I was defining time as the measurement of change. Change does not depend on measurement therefore there is no circular definition.
For example, a star is different from star light. When I look at the sky through a telescope I don't see a star,I see star light. Same can be said for any object as well,we see light emanating from an object therefore vision is perception of an object as measured by our optics.
Time is how me perceptually measure change. This distinguishment can potentially prove valuable much like how distinguishing perception of star light and the star itself is important(not so important for close objects but important at a grand scale.)
Modification,change and other words used to describe when something becomes different do not imply human measurement.
We can for example talk about a tree that fell in a forest with no human to measure that change. Did it happen? Yes. We can only say it didn't happen if we exclude all events beyond our perceptive ability from reality. In the same way,change does not depend on time but time is a measuremet of change.
The problem is that if you take the time and carefully consider all of your statements, and carefully lay them all out in a row in the right way, you will find you've got circularity hiding in them. I am confident in this statement because you are walking very well-covered ground, and lots of smart people have examined it all very closely.

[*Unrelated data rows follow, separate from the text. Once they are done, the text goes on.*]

Au6Zn5Sn (space group P2/m), 119Sn Mössbauer spectrum / DFT (r2SCAN) / Sn Mössbauer isomer shift with respect to CaSnO₃ or SnO₂: 2.09 mm/s / electric quadrupole splitting at the tin nucleus: 0.58 mm/s / principal EFG component Vzz at the Sn site: -6.80 ×10²¹ V/m² / Sn quadrupolar asymmetry parameter ηQ: 0.40
orthorhombic LaRuC₂ (space group Amm2) / DFT (r2SCAN) / mean Bader charge on lanthanum atoms: 1.70 e / mean Bader charge on ruthenium atoms: 0.00 e / mean Bader charge on carbon atoms: -0.85 e
hexagonal Zr₄AuC₂S (space group P6̄m2) / DFT (r2SCAN) / D(EF) with spin-orbit interaction: 0.58 per eV per atom
monoclinic La₈Al₂Si (space group C2/m) / DFT (r2SCAN) / principal EFG component Vzz at the Al site: -1.29 ×10²¹ V/m² / Al quadrupolar asymmetry parameter ηQ: 0.28 / Al NQCC (absolute value): 4.57 MHz / highest NQR transition frequency for Al: 1.35 MHz / principal EFG component Vzz at the Si site: 1.26 ×10²¹ V/m² / Si quadrupolar asymmetry parameter ηQ: 0.20
hexagonal ScCo₃Si₂ (space group P6/mmm) / DFT (r2SCAN) / Sc-3d N(EF) per eV per Sc atom: 0.24 / Co-3d N(EF) per eV per Co atom: 0.55 / Si-3p N(EF) per eV per Si atom: 0.18
monoclinic C₁₃H₁₀N₂O₄ (space group Pc) / r2SCAN+rVV10 / formation energy from the elements: -0.19 eV/atom
rhombohedral Ti₄N₃ (space group R3̄m) / DFT (r2SCAN) / bandwidth of hyperbolic dispersion: 0.00 eV / mean imaginary dielectric constant ε₂ due to interband transitions at wavelengths of 800 to 2500 nm: 47
orthorhombic Ba₆AgZn₅ (space group Cmmm) / DFT (r2SCAN) / Ba-5d N(EF) per eV per Ba atom: 0.99 / Ag-4d N(EF) per eV per Ag atom: 0.036 / Zn-3d N(EF) per eV per Zn atom: 0.006
tetragonal Co₂NiCu (space group P4mm) / DFT (r2SCAN) / principal EFG component Vzz at the Ni site: -0.77 ×10²¹ V/m² / Ni quadrupolar asymmetry parameter ηQ: 0.00 / Ni NQCC (absolute value): 3.03 MHz / highest NQR transition frequency for Ni: 1.52 MHz / principal EFG component Vzz at the Cu site: 0.04 ×10²¹ V/m² / Cu quadrupolar asymmetry parameter ηQ: 0.00
monoclinic CuTiTeO₆ (space group C2/c) / r2SCAN+U / formation energy from the elements: -1.72 eV/atom
triclinic CsHg₂MnCl₈ (space group P1̄) / r2SCAN+U+rVV10 shifted to the HSE06 gap / static refractive index n(0): 1.90 / ion-clamped dielectric constant: 3.62 / refractive index at 589 nm: 1.99 / long-wavelength birefringence: 0.291 / double refraction for 589 nm light: 0.357 / E_onset (direct absorption, α = 1/μm): 2.68 eV
tetragonal Nb₂AuSn (space group I4/mmm) / DFT (r2SCAN) / absorption cross section per particle volume (C_abs/V) for a small sphere immersed in water, 400 to 700 nm: 13 μm²/μm³ / absorption cross section per particle volume (C_abs/V) for a small sphere immersed in water, 700 to 1350 nm: 4.9 μm²/μm³
Y3SbSe2 (space group Immm) / r2SCAN+rVV10 / mean Bader charge on yttrium atoms: 1.71 e / mean Bader charge on antimony atoms: -1.89 e / mean Bader charge on selenium atoms: -1.62 e
monoclinic Na₃InCr₂Se₆ (space group C2/m) / r2SCAN with spin–orbit coupling / magneto-crystalline anisotropy energy density K_MCA: 0.0060 MJ/m³ / magnetic anisotropy energy (MAE): 0.0049 meV per magnetic atom / spin contribution to the magnetization: 0.27 T
orthorhombic Ba₂AuBi₃ (space group Pmm2) / r2SCAN+rVV10 / elastic constant C11: 42.8 GPa / elastic constant C12: 21.5 GPa / elastic constant C13: 16.1 GPa / elastic constant C22: 72.0 GPa / elastic constant C23: 52.5 GPa / elastic constant C33: 72.2 GPa
tetragonal ordered TiTa₀.₅Nb₀.₅ (space group P4/mmm) / DFT (r2SCAN) / density of states at the Fermi energy: 1.18 per eV per atom
hexagonal Zr₃NiRhPtAl₃ (space group P6̄) / DFT (r2SCAN) / mean imaginary dielectric constant ε₂ due to interband transitions at wavelengths of 800 to 2500 nm: 30
monoclinic La₃RhC₄ (space group C2/m) / DFT (r2SCAN) / volume: 17.9 Å³ per atom
monoclinic Tl₂PaBr₄F₂ (space group C2/m) / r2SCAN+rVV10 / calculated electronic band gap: 1.13 eV
C9H11ClFNPd (space group P-1) / r2SCAN+rVV10 / effective mass of electrons: 14.00 m_0
LaRu2 (space group P63/mmc) / DFT (r2SCAN) / bandwidth of hyperbolic dispersion: 0.00 eV / mean imaginary dielectric constant ε₂ due to interband transitions at wavelengths of 800 to 2500 nm: 63
triclinic C₁₅H₁₂BrNO₂S (space group P1̄) / hybrid DFT (HSE06) / calculated electronic band gap: 2.96 eV
tetragonal BiU₃N₄ (space group P4/mmm) / DFT (r2SCAN) / calculated Eg^SOC: 0.00 eV
rhombohedral CrTi₃Sn₂(PO₄)₆ (space group R3) / r2SCAN+U / mass per unit volume: 3.54 g/cm³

For instance, "change" intrinsically has a before and after element in it; you can't use it to define time. You can use it to define a measure of time (which is pretty much exactly how we in fact do it), but it isn't useful for defining time. But I do not say that is the only place circular definitions lie in your various posts here; it is only an example. It is very hard to discuss exactly what time is because the very words of our thoughts and in some sense the very temporal nature of our thoughts themselves continuously betray us. Being embedded in time is the ground state of our being and virtually an unperceived constant in our thinking, slipping in to our every concept and thought. It is very hard to extricate ourselves from that, if it is really possible at all.
It is all too easy for us to bury ourselves in so many words that we push the circularity of the argument behind so much obfuscation that we can no longer perceive the circularity, but it is still there. To truly define time, one must fundamentally start from some sort of perspective in which it does not exist, then show how it arises. This is not something you're going to pull off in English. It is soaked in time. You're going to have to use math or you are almost certainly just moving the obfuscation around. (And also deal with the question of what it means to "arise", though to some extent that's an artifact of English popping up again. There are mathematical ways of dealing with that.)

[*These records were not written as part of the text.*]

Simulation summary

compound  symmetry  system  method  remark  result  measured
Lu<sub>2</sub>CoAl<sub>4</sub>Si<sub>2</sub>  I4/mmm  -  r²SCAN  -  net moment 0.00 μB per atom  -
Sr<sub>2</sub>Cu<sub>6</sub>P<sub>5</sub>  I4/mmm  -  r²SCAN  -  volume 15.8 Å³ per atom  volume 16.06 Å³/atom (293 K, diffraction)
W<sub>3</sub>Mo  Fm-3m  cadmium dissolved at low concentration  r²SCAN  -  heat of solution of Cd 2.11 eV; heat of solution of Cd at saturation 2.11 eV; change of volume by one atom of Cd 2.6 Å³  -
pyrochlore Y<sub>2</sub>Mn<sub>2</sub>O<sub>7</sub>  -  -  r²SCAN+U  -  shear modulus 121 GPa; Young's modulus 303 GPa  -
U<sub>2</sub>Mo  Fmmm  -  r²SCAN  -  energy of formation 0.09 eV per atom  -
Zr6Co2N  C2/m  -  r²SCAN  the magnetic order is undecided  largest atomic moment 0.95 μB; magnetisation 0.11 T; size of the spin polarisation at Fermi level 0.00 %; lead of parallel spins over the best other order 1 meV per magnetic atom  -
Mg2NbN3  C2/c  -  r²SCAN+rVV10  -  energy of formation -1.28 eV per atom  -
Mg<sub>4</sub>O(AsO<sub>4</sub>)<sub>2</sub>  P2<sub>1</sub>/c  -  r²SCAN  -  energy of formation -2.31 eV per atom  -
La<sub>2</sub>Ni  Pnma  (0 1 0) surface, spin-paired calculation  PBEsol  -  work function 2.74 eV  -
V<sub>2</sub>Ga<sub>5</sub>  P4/mbm  -  r²SCAN+rVV10  -  volume 15.3 Å³ per atom  volume 15.47 Å³/atom (diffraction)
CaSmGa  P63/mmc  -  r²SCAN  4f moments left out  net moment 0.00 μB per atom  -
barium magnesium fluoride (BaMgF<sub>4</sub>)  Cmcm  -  HSE06  -  theoretical band gap 9.54 eV  BaMgF4 (Cmc21): optical gap 9.5 eV (absorption onset from transmission and excitation spectra)
2Ha-tantalum diselenide  -  -  optB86b-vdW  -  density 8.43 g/cm³; energy above competing phases 5 meV/atom; states at Fermi level 0.93 per eV per atom  density 8.66 g/cm³ (2H)
La<sub>16</sub>TiCu<sub>15</sub>Sb<sub>32</sub>  I-42m  -  r²SCAN+rVV10  -  energy of formation -0.85 eV per atom  -
Hf<sub>3</sub>Tc<sub>2</sub>Pd  P4/mmm  -  PBEsol  -  surface energy of the lowest termination of the easiest face 1.80 J/m²; work function of the lowest termination of the easiest face 3.42 eV  -
Hf<sub>2</sub>Se<sub>3</sub>  Cc  -  r²SCAN  -  energy of formation -1.45 eV per atom  -
Hf3MnFe8  P3m1  -  r²SCAN  -  largest atomic moment 3.63 μB; magnetisation 1.32 T; size of the spin polarisation at Fermi level 18 %; lead of parallel spins over the best other order 65 meV per magnetic atom  -
ScRhSi2  Pnma  -  r²SCAN  -  volume 15.1 Å³ per atom  volume 15.06 Å³/atom (diffraction)
BaLaMgRuO6  I-4  neutral La vacancy, La-rich  r²SCAN  -  defect formation energy 10.99 eV  -
WAl  P4/nmm  (001) surface  RPBE  -  adsorption energy of H by RPBE 0.134 eV  -
Ti<sub>4</sub>In<sub>2</sub>ON  P-3m1  (10-11) surface  RPBE  on (10−11), with the saddle 0.20 eV below the gas  barrier to splitting gaseous H2O in RPBE 0.00 eV  -
Ge<sub>2</sub>SbTe<sub>4</sub>  C2/m  S<sub>i</sub> defect  r²SCAN+rVV10  with the framework broken  binding energy of one added S atom -0.28 eV  -
CrB-type PrNi  -  -  r²SCAN  4f moments left out  net moment 0.00 μB per atom  saturation moment per atom 1.13 μB (bulk magnetization)
TlIn<sub>3</sub>Al<sub>8</sub>P<sub>12</sub>  P1  -  r²SCAN  -  density 3.55 g/cm³; energy above competing phases 22 meV/atom; cohesive energy 3.86 eV/atom  -
Fe2P-type Pd<sub>2</sub>Ge  -  -  PBEsol  -  volume 14.7 Å³ per atom  -
ScIn(BO<sub>3</sub>)<sub>2</sub>  R-3  -  derived from HSE06, and from the study of self-trapping (r²SCAN, with the carrier's self-interaction removed), with any spin-orbit correction  -  theoretical band gap, with any spin-orbit shift, less the depth of the self-trapped hole's level 4.26 eV  -
BiInO3  Pna21  -  r²SCAN+rVV10  -  shear modulus 50 GPa; Young's modulus 131 GPa  -
TiMnFe4  F-43m  (100) surface  r²SCAN  -  surface energy 2.37 J/m²  -
SrCaZn  P4/nmm  -  r²SCAN  -  mean energy of a set of vacancies 1.08 eV  -
MnSc2Se4  Fd-3m  (111) surface  r²SCAN  -  surface energy 0.68 J/m²  -
layered hexagonal MgMoN<sub>2</sub>  -  -  r²SCANh  -  theoretical least direct gap 2.35 eV; theoretical band gap with spin-orbit coupling 1.28 eV; density 6.44 g/cm³; energy above competing phases -228 meV/atom  -
Lu<sub>3</sub>BC<sub>3</sub>  Cmcm  (1 0 0) surface  r²SCAN  -  surface energy 1.25 J/m²  -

The question isn't "is before different than after?", nor is it anything about how much difference there is, or how it may relate to other differences. The question is "how is it that there is a before and after at all?", to which merely pointing out that there is a before and after isn't very helpful.
I'm in agreement about the uselessness of words to define time, but I doubt that even using math will help understand time. I'd argue that both math and time arise with thoughts, i.e with the faculty of defining concepts and reasoning about them, but defining a concept is not the same as understanding the essence of the thing that is being defined. I see mathematics as the extent to which "thought muscles" can be flexed (which admittedly is very impressive), but to understand the nature of time, one would have to "step out of thought" as well, which if possible would be a rare capability and obviously not an insight that could be conveyed with explanations or definitions...
This sounds like a circular definition because "modification" is a synonym for "change".